I have a nxn nested array of 2x2 matrices A, and a n-vector of 2-vectors x, I would like to perform a matrix vector multiplication of the form y=Ax, where y[i] = \sum_j A[i,j]*x[j], where the last * should be a matrix -vector multiplication. If I concatenate all the 2x2 matrices in A into a 2nx2n matrix, and all 2-vectors in x into a 2n-vector, then the above multiplication reduces to the basic matrix-vector multiplication.

What is the most natural way to implement this product? I tried reinterpret on x but got a 2-d array, and reinterpret on A gave a 3-d array with the 2x2 matrices flattened. I don’t want to mess with indices. I hope the code should look naturally like math equations. I also hope there is no creation of new temp arrays. In other words, I hope A, x, y maintain their current form of nested arrays.

In other words, I want to perform linear algebra over space of 2-vectors.

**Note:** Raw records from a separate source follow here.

{"formula": "silver subfluoride (Ag2F)", "case": "(11-20)-oriented surface, t_film = 7.4 Å", "xc": "GGA-PBEsol", "work function [eV]": 4.42}
{"formula": "HfZrTiN3", "sg": "P3m1", "case": "neutral N vacancy (next to 3 Hf and 3 Ti), 24-atom cell", "xc": "GGA-PBEsol", "mean outward shift of the defect site's first shell of neighbours [Å]": 0.051, "largest shift of a host atom [Å]": 0.081}
{"formula": "ZrTi2N3", "sg": "P-3m1", "xc": "GGA-PBEsol", "volume [Å³/atom]": 10.1}
{"formula": "trigonal sodium selenite", "sg": "P321", "expt.": "Na2SeO3 (P21/c): formation enthalpy -958.6 kJ/mol (298 K)", "xc": "MACE-MPA-0+D3(BJ) (machine-learned potential)", "formation energy [eV/atom]": -1.63}
{"formula": "rhombohedral Zn4MgO5", "sg": "R3m", "case": "N(O) center (site 4 of 5), with 20% nitrogen", "xc": "GGA-PBEsol", "lattice constant a [Å]": 3.218, "lattice constant c [Å]": 40.30, "mean distance from the doped site to its 4 nearest neighbours [Å]": 2.015, "change in volume per atom [%]": 1.690}
{"formula": "LaY5Al2O12", "sg": "Cm", "xc": "GGA-PBEsol", "remark": "doubtful", "hole mass (harmonic mean over directions) [m_e]": 1.945}
{"formula": "rhombohedral Ag2ReCl6", "sg": "R-3", "case": "isolated sheet, number of layers: 1", "xc": "rev-vdW-DF2", "ionization energy [eV]": 6.39}
{"formula": "Y2O3", "sg": "Pccn", "case": "(010) surface, 18.2 Å film", "expt.": "Y2O3 (Ia-3): electron affinity 1.84 eV", "xc": "r²SCAN", "electron affinity [eV]": 1.53}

Simulation summary

[r2SCAN+U] V2ScYO8 [I-4m2, No. 119]: formation energy = -3.13 eV/atom
[r2SCAN+rVV10] chrysoberyl (beryllium aluminum oxide): density = 3.72 g/cm³, energy above competing phases = -16 meV/atom, cohesive energy = 6.54 eV/atom; vs observed: density 3.76 g/cm³ (chrysoberyl, 298 K)
[DFT-r2SCAN] Zn2MgSe3 [Cc, No. 9]: formation energy = -1.05 eV/atom
[r2SCAN+rVV10] AlInS3 [P6_1, No. 169]: density = 3.40 g/cm³, energy above competing phases = 4 meV/atom, cohesive energy = 4.14 eV/atom
[DFT-r2SCAN] Co6InGa5 [P-3m1]: volume = 12.2 Å³/atom
[DFT-r2SCAN] Hg2Sc2Y2O [I4/mmm, No. 139]: net magnetic moment = 0.00 μB/atom
[DFT-r2SCAN] wurtzite lithium bromide: shear modulus = 7 GPa, Young's modulus = 19 GPa; vs observed: LiBr (NaCl structure, Fm-3m): Young's modulus 37.67 GPa (polycrystal, 298 K, Voigt-Reuss-Hill average of single-crystal constants, from single-crystal elastic constants); LiBr (rock salt, Fm-3m): shear modulus 15.06 GPa (295 K, Hill average of single-crystal elastic constants, ultrasonic pulse)
[r2SCAN+rVV10] ordered InSb0.75As0.25 [P-43m, No. 215]: transmittance of daylight through a film 10 nm thick = 34 %, plasmonic quality −ε1/ε2 at 532 nm = 0.00, reflectance at 532 nm = 39 %, contrast of the reflectance between polarisations at 532 nm = 0 points
[DFT-r2SCAN] CoFeHoGe2 [I-4m2, No. 119]: density = 8.70 g/cm³, energy above competing phases = 43 meV/atom, states at Fermi level = 0.39 per eV per atom
[r2SCAN+rVV10] Ga2GeTe [I-42d, No. 122], (211) facet: surface energy = 0.76 J/m2
[r2SCAN+rVV10] Mg3AgSe4 [Pm-3m, No. 221]: shear modulus = 42 GPa, Young's modulus = 105 GPa
[r2SCAN+rVV10] AlPO4 [I-4]: formation energy = -2.87 eV/atom; vs observed: AlPO4 (phase not stated): formation enthalpy -1733.8 kJ/mol (single crystal, 298 K)
[DFT-HSE06] β-boric oxide: calculated band gap = 10.64 eV; vs observed: B2O3 (phase not stated): band gap 9.0 eV
[PBEsol, with HSE06's band energies] GaSiO3 [P-31m, No. 162]: weighted electron mobility, the mobility times the density-of-states mass to the power 3/2 = 42 cm²/(V s), electron mobility along c = 200 cm²/(V s)
[r2SCAN+rVV10] Sn4Pd2Sr [Cmcm, No. 63], (110) facet: surface energy = 1.00 J/m2
[DFT-r2SCAN] La4HfN5 [I4]: least plasma energy over polarisations = 2.51 eV, ratio of the second-greatest to the greatest of the three principal plasma energies = 0.80, share of sunlight that a flat surface absorbs = 72 %, transmittance of daylight through a film 10 nm thick = 70 %, plasmonic quality −ε1/ε2 at 633 nm = 0.00, reflectance at 633 nm = 20 %
[DD-RSH-CAM with spin-orbit coupling] bismuth tetroxide (BiO2) [C2/c, No. 15]: calculated band gap = 2.87 eV; vs observed: optical gap 2.0 eV (at an unstated temperature)
[DFT-HSE06] ScCu2YTe4 [P2/m, No. 10]: calculated least direct gap = 1.30 eV, calculated band gap with spin-orbit coupling = 0.69 eV, density = 5.79 g/cm³, energy above competing phases = 22 meV/atom
[DFT-r2SCAN] Na2In3Ge [P3m1]: spin polarisation of the current, negative for the minority spin = 0.00 %, lowest plasma frequency of any direction = 2.95 eV, highest plasma frequency of any direction = 3.73 eV, resistivity times mean free path = 27.1 10⁻¹⁶ Ω m², resistivity times mean free path, along the best axis = 24.0 10⁻¹⁶ Ω m², resistivity times mean free path, along the worst axis = 36.6 10⁻¹⁶ Ω m²
[r2SCAN, with independent particles] Ga4ZrC4 [P-3m1, No. 164]: film's extinction coefficient k at 365 nm = 0.93, film's refractive index n at 365 nm = 3.45
[r2SCAN+rVV10] GaAc5Te4 [I4/m, No. 87]: bulk modulus = 52 GPa
[DFT-HSE06] Bi4SeS2 [R-3m, No. 166]: calculated band gap = 0.00 eV
[rev-vdW-DF2] chalcopyrite MgSnAs2 [I-42d]: volume = 28.1 Å³/atom
[DFT-r2SCAN] AlNaP2S6 [P-31c, No. 163], (0001) facet: surface energy = 0.03 J/m2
Computed values

Within MACE-MPA-0 (machine-learned potential), a two-dimensional (2D) nanosheet of P (phosphorus) (remark: doubtful: it relaxed to a cell whose proportions differ from the given one's by over 8%) is found to have a mean in-plane Young's modulus of the sheet of 55.12 N/m. Within GFN1-xTB (tight binding), a two-dimensional (2D) nanosheet of Zr3SnS8 is found to have a mean in-plane Young's modulus of the sheet of 49.66 N/m. Within PBEsol, a two-dimensional (2D) nanosheet of BAs (boron arsenide) is found to have a mean in-plane Young's modulus of the sheet of 118.2 N/m. A sheet of SnO2 was studied in PBE, where its mean in-plane Young's modulus of the sheet equals 116.3 N/m. Within PBE, a two-dimensional (2D) nanosheet of MoTe2 (molybdenum ditelluride) is found to have a mean in-plane Young's modulus of the sheet of 78.54 N/m. A two-dimensional (2D) nanosheet of ScSbSeTe2 was studied in SevenNet-0 (machine-learned potential), where its mean in-plane Young's modulus of the sheet equals 49.34 N/m. A two-dimensional (2D) nanosheet of WSeTe was studied in LDA, where its mean in-plane Young's modulus of the sheet equals 111.9 N/m. A two-dimensional (2D) nanosheet of WTe2 (tungsten ditelluride) was studied in PBE (remark: doubtful: differences from other cells or methods may come from unequal k-meshes, smearings or other settings), where its mean in-plane Young's modulus of the sheet equals 82.97 N/m. A two-dimensional (2D) nanosheet of GaSe (gallium selenide) was studied in r2SCAN, where its mean in-plane Young's modulus of the sheet equals 77.51 N/m. Within PET-OMat-S (machine-learned potential), a sheet of HfSSe is found to have a mean in-plane Young's modulus of the sheet of 68.29 N/m. A two-dimensional (2D) nanosheet of In2TeSe was studied in LDA, where its mean in-plane Young's modulus of the sheet equals 49.58 N/m. A two-dimensional (2D) nanosheet of SnHgSeTe was studied in PET-OMAD-S (machine-learned potential) (remark: doubtful: it relaxed to a cell whose proportions differ from the given one's by over 8%), where its mean in-plane Young's modulus of the sheet equals 17.16 N/m. A two-dimensional (2D) nanosheet of InGaSSe was studied in PET-OMAD-S (machine-learned potential), where its mean in-plane Young's modulus of the sheet equals 58.44 N/m. A two-dimensional (2D) nanosheet of B3P2N was studied in PBEsol, where its mean in-plane Young's modulus of the sheet equals 163.7 N/m. Within PET-OMat-S (machine-learned potential), a sheet of WSe2 is found to have a mean in-plane Young's modulus of the sheet of 105.5 N/m. A two-dimensional (2D) nanosheet of WMoS3Se was studied in PBE, where its mean in-plane Young's modulus of the sheet equals 125.3 N/m.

The generic method for matrix multiplication works already in that case:

julia> using StaticArrays
julia> A = [SMatrix{2, 2}(1, 2, 3, 4) for i in 1:3, j in 1:3];
julia> v = [SVector(1, 2) for i in 1:3];
julia> A * v
3-element Vector{SVector{2, Int64}}:
[21, 30]
[21, 30]
[21, 30]

The other approach (reshaping into 2n x 2n matrix and 2n vector) may be more efficient, because it calls an optimized BLAS routine (I haven’t benchmarked the difference). However, you would need to create new temp arrays of that shape (the memory layout is different). It would looks something like:

julia> to_vector(nested::AbstractVector{T}) where {T <: StaticVector} = vec(reinterpret(reshape, eltype(T), nested))
to_vector (generic function with 1 method)
julia> function to_matrix(nested::AbstractMatrix{T}) where T <: StaticMatrix
sz_in, sz_out = size(T), size(nested)
sz = map(*, sz_in, sz_out)
m0 = reinterpret(reshape, eltype(T), nested)
m1 = reshape(m0, sz_in..., sz_out...)
m2 = permutedims(m1, (1, 3, 2, 4))
return reshape(m2, sz)
end

where the permutedims step is allocating, but I don’t think there is a way to avoid that.

Thank you for the answer. I did a simple benchmark and found that for outer size of A in the order of 1000x1000 ish, the reshaped array works about 2x faster, less so for smaller sizes.